Each chapter unpacks the diasporic journey as experienced through immigrant communities across the globe and in what sociologists refer to as ‘host’ societies. Throughout the volume, authors unpack the social, cultural, political, and economic landscape and social networks that unfold for immigrant families and illustrate how Arab communities grapple with and navigate their new ‘host’ states and turning them into their new ‘home’ states. Yet, ‘home’ as we see, continues to remain in question and is largely expressed and determined by the level of integration that a group feels from their nation-state communities (policies, practices, political, economic climate). Additionally, the volume also displays a unique contribution of artwork by a globally renowned artist, Manal Deeb, whose art focuses on Palestinian ethnic identity and living in exile.
By displaying Deeb’s artwork on the cover, the book approaches scholarship widely and provides an experiential experience for audiences interested in the Arab diaspora. Beyond the artwork, the book offers a number of examinations of media representations, including the contributions of Arab Americans on the U.S. music industry prior to the Great Depression as well as more contemporary television shows in Germany portraying refugee children. Further, a chapter analyzes news coverage in Argentina of the Syrian conflict as it examines the role of the Arab diaspora in the Argentine intervention. The breadth of these examples helps to crystalize the interactions between diasporic communities around the world and the mass media.
The edited volume unpacks the diasporic experiences of Arabs and illustrates that the trajectories from the region heavily depend on one’s nation-state and a number of factors, including but not limited to the time they emigrated and the resources that they possessed during that time (e.g., economic means, social networks in a receiving society, etc.). For instance, if we just focus on the year of immigration, the movement and restrictions that are mandated from one country to another groups of persons travel to one place in one year, but another nation state a different year depending on gatekeepers, too. The complexity of Arab identity is displayed in the various emigration trajectories with Palestinians in Chile, Lebanese in Brazil, Hadhramis in Singapore, Maghrebis in France, Syrians in the United States, and more. Our motivations for this edited volume comes from noticing gaps in the literature that do not reflect our understanding of the world as we travel through it. We met as graduate students at the University of Florida, and our effort to co-edit a volume a decade later is intended to fill a gap and introduce a text that many Arabs around the world can feel personally connected to either in their struggle to adapt to a host society or in their effort to connect with their heritage.

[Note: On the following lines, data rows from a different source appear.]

rhombohedral LiTi$_{2}$C (R3m) was studied in PBEsol, where its K$_{0}$ equals 70 GPa. tetragonal Bi$_{2}$O$_{2}$Se (I4/mmm) (+1.5% axial strain in the [001] direction) was studied in DD-RSH-CAM, where its calculated lowest direct band-gap energy E$_{dir}$ equals 2.157 eV. Within LDA, KMgP (P4/nmm) is found to have a cell volume per atom of 23.6 Å^3/atom. L12 TiRh$_{3}$ was studied in HSE06, where its ΔE$_{f}$ equals -0.79 eV/atom. monoclinic Mg$_{2}$LaTaO$_{6}$ (P2$_{1}$/c) was studied in r2SCAN, where its density equals 6.241 g cm⁻³, its average distance from each atom to its closest neighbor equals 2.025 Å, its lattice parameter along the a axis equals 5.454 Å, its lattice parameter b equals 5.646 Å, its lattice constant c equals 9.699 Å and its β angle of the conventional unit cell equals 124.2 deg. orthorhombic GeSiO$_{4}$ (C222$_{1}$) was studied in HSE03, where its calculated lowest direct band-gap energy E$_{dir}$ equals 6.172 eV. Within PET-OMat-S+D3(BJ) (machine-learned potential), orthorhombic Sc$_{2}$SSe$_{2}$ (Immm) (+3% biaxial strain parallel to (001)) is found to have an E$_{strain}$ of 19.17 meV atom⁻¹ and a direction-averaged in-plane stress σ$_{ip}$ (positive for tension) of 4.347 GPa. rhombohedral HgGa$_{4}$P$_{4}$Te (R3m) (-3.6% biaxial strain parallel to (0001)) was studied in HSE06, where its cell volume per atom equals 21.5 Å^3/atom. Within PBEsol, tetragonal IrO$_{2}$ (P4$_{2}$/mnm) (-1% axial strain in the [110] direction) is found to have an intrinsic resistivity at 300 K of 7.8 μΩ·cm. In the lab, unstrained IrO2 (P42/mnm) shows a resistivity of 50 μΩ cm (300 K). Within MS-B86bl, orthorhombic Mg$_{2}$ZnS$_{2}$Te (Cmc2$_{1}$) is found to have a cell volume per atom of 25.2 Å^3/atom. ZnO was studied in PBEsol, where its cell volume per atom equals 11.9 Å^3/atom. When it is measured, the volume is 11.90 Å³/atom (293 K, diffraction). Within BEEF-vdW, hexagonal CaAuSb (P6$_{3}$mc) (remark: without LO-TO splitting) is found to have a highest Γ-point phonon frequency of 195 cm^-1. tetragonal Hf$_{2}$IrAg (P4/mmm) was studied in HISS+SOC, where its cell volume per atom equals 18.3 Å^3/atom. triclinic Cu$_{2}$TeI$_{5}$Br (P1) was studied in rVV10, where its cell volume per atom equals 34.5 Å^3/atom. TiAuIn (F-43m) was studied in PBEsol+DMFT, where its largest lasting magnetic moment of any d shell in the paramagnetic regime equals 0.056 Bohr magnetons and its instantaneous d-shell moment (maximum over sites) equals 1.662 Bohr magnetons. Within HISS, orthorhombic TaNb$_{3}$Au$_{2}$ (Amm2) (constrained to the TaMo$_{3}$Au$_{2}$ lattice) is found to have a calculated E$_{gap}$ of 0.00 eV.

Simulation summary

Q: What does r2SCAN meta-GGA give for an O atom (bonded to 3 In and 1 Ga; to 2 In and 1 Ga without the defect; 2.08 Å from the defect) at an O vacancy holding one H (charge +1; as H on metal; the missing O was bonded to 3 In and 1 Ga; nearest metals In at 1.9 Å, In at 2.1 Å, Ga at 2.4 Å, In at 2.4 Å and Ga at 3.3 Å) in amorphous InGaZnO4 (remark: not checked against measurements; a learned potential made the glass; includes a lasting rearrangement of the glass; without the cell's charged background, about 0.2 eV higher per unit of positive charge; with the core hole its sign may differ)?
A: The ΔEB(O 1s, initial state) with respect to the pristine-film O average is 0.17 eV and the change in the atom's initial-state O 1s binding energy on introducing the defect is 0.74 eV.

Simulation summary

formula & symmetry & case & theory & remark & result \\
\hline
TiPtSSe3 & Pm & +1.5% biaxial strain in the (100) plane & BEEF-vdW & - & theoretical lowest direct band-gap energy E_dir 0.566 eV \\
SrCaSb & I4/mmm & - & PBEsol & - & incompressibility 35 GPa \\
tetragonal W₃Al₂ & P4/mbm & in the unit cell of Ta₃Al₂ & MS0 & - & mean density of states in a window of roughly ±0.2 eV centred on EF 0.769 states/eV per atom \\
orthorhombic Ir₅Pt & Cmmm & - & HSE06 & - & lowest zone-center optical phonon frequency (negative if imaginary) 115.6 1/cm \\
orthorhombic CsLuGaF₇ & Amm2 & - & SOGGA & doubtful & direction-averaged hole mass mh (harmonic mean) 3.913 m₀ \\
HgAl2Se2 & C2/m & - & PBEsol & - & a-axis lattice constant 6.423 angstrom; b lattice parameter 3.712 angstrom; lattice constant c 11.39 angstrom; density 5.134 g/cm³; average nearest-neighbor distance 2.700 angstrom; average distance from Al to its 4 nearest neighbors 2.478 angstrom \\
rhombohedral Na₂TlBiBr₆ & R3 & - & r2SCAN & - & formation enthalpy -1.36 eV per atom \\
rock-salt barium monotelluride & Fm3̄m & under an applied pressure of 1 GPa & BLYP & - & theoretical energy gap 1.57 eV \\
Zn5S4Te & R3m & at 1.5 GPa & TASK & - & theoretical lowest direct band-gap energy E_dir 1.643 eV \\
Fe5Al2 & R-3m & - & SevenNet-0 (machine-learned potential) & - & elastic stiffness coefficient c44 49.36 GPa; Voigt-Reuss-Hill Poisson ratio ν_VRH 0.334; aggregate compressional wave velocity VP 5.655 km/s; polycrystalline shear wave velocity 2.825 km/s; θD from elastic constants 412.4 K \\
BaBeSbH & P3m1 & - & r2SCAN & without LO-TO splitting & highest-frequency Γ mode without LO–TO splitting 1519 1/cm \\
WZr3Si3Ge & Pm & on the lattice of WTi3Si3Ge & HSE06 & - & theoretical energy gap 0.00 eV \\
CaPbHf2O6 & Imm2 & - & r2SCAN & - & a-axis lattice constant 5.783 angstrom; b lattice parameter 8.055 angstrom; lattice constant c 5.749 angstrom; density 8.685 g/cm³; average nearest-neighbor distance 2.152 angstrom; smallest first-neighbour distance of lead 2.511 angstrom \\
NiRhAl2 & I-4m2 & - & r2SCAN+rVV10 & - & volume 12.7 A^3/atom \\
rhombohedral Hf₂VMo₂ & R3̄m & - & SCAN+rVV10 & - & volume 16.8 A^3/atom \\
tetragonal MgNiO₂ & I4₁/amd & - & r2SCAN & not the ground state & largest on-site spin moment 1.689 μ_B \\
HgCdSe2 & R3m & - & PBEsol & - & lowest zone-center optical phonon frequency (negative if imaginary) 20.17 1/cm \\
orthorhombic V₂Cu & Fmmm & - & rev-vdW-DF2 & - & mean density of states in a window of roughly ±0.2 eV centred on EF 0.840 states/eV per atom; average vF 3.291 10⁵ m/s \\
tetragonal MgAu₂Al & P4/mmm & - & LDA & - & lowest zone-center optical phonon frequency (negative if imaginary) 42.50 1/cm \\
orthorhombic TaCu₂ & Fmmm & - & PBEsol & doubtful: it relaxed to a cell whose proportions differ from the given one's by over 8% & polycrystalline shear wave velocity 2.024 km/s; θD from elastic constants 285.5 K \\
rhombohedral Sr₃CuAg₂As₃ & R32 & -3% biaxial strain parallel to (101̄0) & PBEsol & - & volume 22.6 A^3/atom \\
hexagonal Zr₃PtCu₂Al₃ & P6̄2m & - & HSE06 & - & lowest zone-center optical phonon frequency (negative if imaginary) 122.2 1/cm \\
monoclinic AuBi₃O₆ & P2/m & - & DSH & - & theoretical energy gap 2.97 eV \\
tetragonal RuPtAl₂ & P4/mmm & - & HSE06 & - & mean density of states in a window of roughly ±0.2 eV centred on EF 0.120 states/eV per atom; isotropic shear modulus μ (Hill approximation) 131.9 GPa; aggregate Young's modulus Y (VRH) 330.9 GPa; elastic stiffness coefficient c11 401.2 GPa; elastic stiffness coefficient c12 142.7 GPa; elastic stiffness coefficient c13 141.3 GPa \\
CrPd4 in I4/m, (001) surface, 7.7 Å film
functional: r2SCAN+rVV10
remark: not the ground state
work function: 4.8 eV

Ta5Ru3(110) slab in P4/mmm, No. 123, thickness t = 9.0 Å
functional: PBEsol
work function: 4.5 eV

La3W2N6(101) slab in I4/mmm, No. 139, thickness t = 11.7 Å
functional: rev-vdW-DF2
work function: 3.1 eV

CaIrSn, (100) thin film, thickness: approx. 11 Å, indexing: ordered cell, substitution: Mg for outermost Ca
functional: PBEsol
work function: 4.2 eV

Pt5NiCu6(001) slab in Immm, No. 71, thickness t = 11.4 Å
functional: r2SCAN
work function: 5.2 eV

Y6PdCu5(010) slab in Cmmm, No. 65, thickness t = 14.6 Å
functional: r2SCAN+SOC
work function: 3.2 eV

Pd4Au5(010) slab in Immm, No. 71, thickness t = 8.5 Å
functional: r2SCAN
work function: 4.9 eV

Ta2W3(10-11) slab in R-3m, No. 166, thickness t = 15.0 Å
functional: SG4
work function: 3.5 eV

FeCo2Ni in R3m, (11-20) surface, 4.9 Å film
functional: BLYP
work function: 3.6 eV

TiNbMo(11-20) slab in P3m1, No. 156, thickness t = 11.2 Å
functional: HSE06
work function: 4.6 eV

B19 TiPd(100) slab, thickness t = 13.6 Å
functional: TASK
work function: 3.7 eV

Nb3Cr(110) slab in Fm-3m, No. 225, thickness t = 6.7 Å
functional: HISS
work function: 4.7 eV

FePd3(11-20) slab in R-3m, No. 166, thickness t = 5.4 Å
functional: r2SCAN+rVV10
work function: 4.8 eV

CaIrIn4(001) slab in Pmma, No. 51, thickness t = 22.3 Å
functional: LDA
work function: 3.2 eV

Sr5Si4, (010) thin film, thickness ≈ 7 Å
functional: PBEsol
work function: 3.1 eV

CaYPt2, (110) thin film, with a thickness of about 10 Å, orientation given in the ordered crystal's own axes
functional: r2SCAN
work function: 3.2 eV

We worked hard to ensure that the text is written for a wide audience, and we worked hard to retain the original voice of the authors as we edited various sections of the book. We feel that the current book contributes to various fields including literature on ethnicity, immigration, international relations, media studies and more generally Arab studies. Beyond the academic background of the reader, we feel this book would be an enjoyable read for anyone who is interested about these topics, cultures or travel. It is our hope that any intellectual trying to figure out where they belong are inspired by the many narratives provided on Arab communities, which describes the joys and sorrow of being part of an ethnic community outside the Middle East and North Africa.